Still, inasmuch as the city seems bound and determined to have a Delegation in the room when the 192 Parties start playing kick the can, the City Council should do one small thing to make the mission to Hamlet’s hometown worth the jet fuel:

It should require that every member of the Boulder delegation speak fluent Chinese.

Why Chinese? To enable them to speak truth to power, of course.

When it comes to combating global warming, the shots at Copenhagen are going to be called by the Party from Middle Kingdom, not the Parties from the USA or the EU.

Sending a delegation that is comfortable speaking Chinese would improve the odds of the Boulder delegates speaking to the people they need to be speaking to — the Chinese — as opposed to the people a delegation of English-only speakers from Boulder is apt to end up talking to: American and European greens who agree with them to begin with.

And what should the delegation from the People’s Republic be saying to the Party from the People’s Republic of China?

Nothing complicated, actually. The Chinese are already well aware of the revolutionary miracles that can ensue when the populations of cities set out to solve big, intractable problems locally. Take Tiananmen Square, for example.

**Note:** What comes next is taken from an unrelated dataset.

# Approximate values from a learned model for real and hypothetical materials (not simulated directly)

When a monoclinic V2Se9(110)/rhombohedral Al2O3(01-12) heterostructure, fit 2 is calculated with ML-r²SCAN+rVV10 with HSE06 band edges, the valence band lineup (film measured from the substrate) is 2.78 eV. When I-42d AgAlTe2(101) on F-43m GaP(110) is calculated with ML-r²SCAN+rVV10 with HSE06 band edges, the valence band lineup (film measured from the substrate) is 0.16 eV. When a tetragonal K2PdCl4(100)/loellingite FeAs2(010) heterostructure is calculated with ML-r²SCAN+rVV10 with HSE06 band edges, the valence band lineup (film measured from the substrate) is -0.54 eV. We ran ML-r²SCAN+rVV10 with HSE06 band edges on F-43m BN(110) on I4/mmm SrO2(001) and found that its valence band lineup (film measured from the substrate) is -1.61 eV. When a monoclinic PbTi3O7(001)/cubic BaF2(111) heterostructure is calculated with ML-r²SCAN+rVV10 with HSE06 band edges, the valence band lineup (film measured from the substrate) is 3.21 eV. We ran ML-r²SCAN+rVV10 with HSE06 band edges on an orthorhombic Rh2S3(010)/rhombohedral NaScO2(10-14) heterostructure and found that its valence band lineup (film measured from the substrate) is 0.88 eV. We ran ML-r²SCAN+rVV10 with HSE06 band edges on an orthorhombic Sr2Si(100)/cubic ScNiSb(110) heterostructure and found that its valence band lineup (film measured from the substrate) is -0.52 eV. We ran ML-r²SCAN+rVV10 with HSE06 band edges on an orthorhombic AlGaN2(110) [wurtzite (10-10)]/trigonal CaMg2Bi2(10-11) heterostructure and found that its valence band lineup (film measured from the substrate) is -3.06 eV. We ran ML-r²SCAN+rVV10 with HSE06 band edges on Pnma NdScO3(001) on P21/c Ba2TiO4(001) (remark: 4f levels left out) and found that its valence band lineup (film measured from the substrate) is 0.20 eV. When a tetragonal RbN3(001)/tetragonal SrMoO4(001) heterostructure is calculated with ML-r²SCAN+rVV10 with HSE06 band edges, the valence band lineup (film measured from the substrate) is 1.48 eV. We ran ML-r²SCAN+rVV10 with HSE06 band edges on a rhombohedral PrAlO3(10-14)/cubic Xe(100) heterostructure (remark: 4f levels left out) and found that its valence band lineup (film measured from the substrate) is 0.73 eV. When an anti-bixbyite Mg3P2(100)/cubic InP(100) heterostructure is calculated with ML-r²SCAN+rVV10 with HSE06 band edges, the valence band lineup (film measured from the substrate) is -0.50 eV. We ran ML-r²SCAN+rVV10 with HSE06 band edges on R-3m CsICl2(12-32) on Amm2 BaTiO3(100) and found that its valence band lineup (film measured from the substrate) is 0.49 eV. When a cubic CuI(110)/orthorhombic BaTiO3(010) heterostructure is calculated with ML-r²SCAN+rVV10 with HSE06 band edges, the valence band lineup (film measured from the substrate) is 2.49 eV. We ran ML-r²SCAN+rVV10 with HSE06 band edges on Fm-3m MgO(100) on Pnma CaSnO3(010) and found that its valence band lineup (film measured from the substrate) is 0.18 eV. We ran ML-r²SCAN+rVV10 with HSE06 band edges on a rhombohedral Sb2Te3(0001)/double perovskite Ca3WO6(10-1) heterostructure and found that its valence band lineup (film measured from the substrate) is 2.77 eV. When a trigonal SrMg2As2(0001)/rhombohedral InSe(0001) heterostructure is calculated with ML-r²SCAN+rVV10 with HSE06 band edges, the valence band lineup (film measured from the substrate) is 1.34 eV. When a monoclinic Sr2B2O5(100)/cubic C(100) heterostructure is calculated with ML-r²SCAN+rVV10 with HSE06 band edges, the valence band lineup (film measured from the substrate) is -1.74 eV. When an orthorhombic Ag2BaSnSe4(010)/rhombohedral MoS2(0001) heterostructure is calculated with ML-r²SCAN+rVV10 with HSE06 band edges, the valence band lineup (film measured from the substrate) is 0.60 eV. We ran ML-r²SCAN+rVV10 with HSE06 band edges on Pnnm FeP2(101) on F-43m TiCoSb(110), fit 3 and found that its valence band lineup (film measured from the substrate) is 0.00 eV. We ran ML-r²SCAN+rVV10 with HSE06 band edges on F-43m BAs(110) on P63/mmc K3As(0001) and found that its valence band lineup (film measured from the substrate) is -0.48 eV. When a cubic CdF2(111)/tetragonal La2O2Te(101) heterostructure is calculated with ML-r²SCAN+rVV10 with HSE06 band edges, the valence band lineup (film measured from the substrate) is -5.12 eV. We ran ML-r²SCAN+rVV10 with HSE06 band edges on a trigonal ZrS2(0001)/orthorhombic GeS(001) heterostructure, fit 2 and found that its valence band lineup (film measured from the substrate) is -1.19 eV. We ran ML-r²SCAN+rVV10 with HSE06 band edges on a tetragonal KN3(112)/palmierite-type Ba3V2O8(01-12) heterostructure and found that its valence band lineup (film measured from the substrate) is 1.15 eV.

What the People’s Republic of Boulder really needs to tell the People’s Republic of China can be said in two sentences:

1. “Comrades, it’s your planet too.”

2. “Comrades, much as we in the People’s Republic of Boulder might wish it to be otherwise, the American people aren’t very open to the idea of paying you to do the right thing.”

There’s no great mystery as to why COP15, like COPs 1-14 before it, hasn’t produced a definitive, legally binding treaty on climate change. It is because most Third World countries, and Second World countries for that matter, are fundamentally more interested in here-and-now economic development than in the climatic consequences of that development that may or may not turn up decades or centuries from now.

And when it comes to combating global warming, they are going to do nothing that would slow economic development, no matter how grave the future consequences for the planet might be.

Circumstance has made China the leader of the nations that share this view, which happens to be held by more than three quarters of the Parties at COP15.

Nothing is going to change on the international level until the 150-plus Parties for whom China speaks decide that “it’s their planet too.”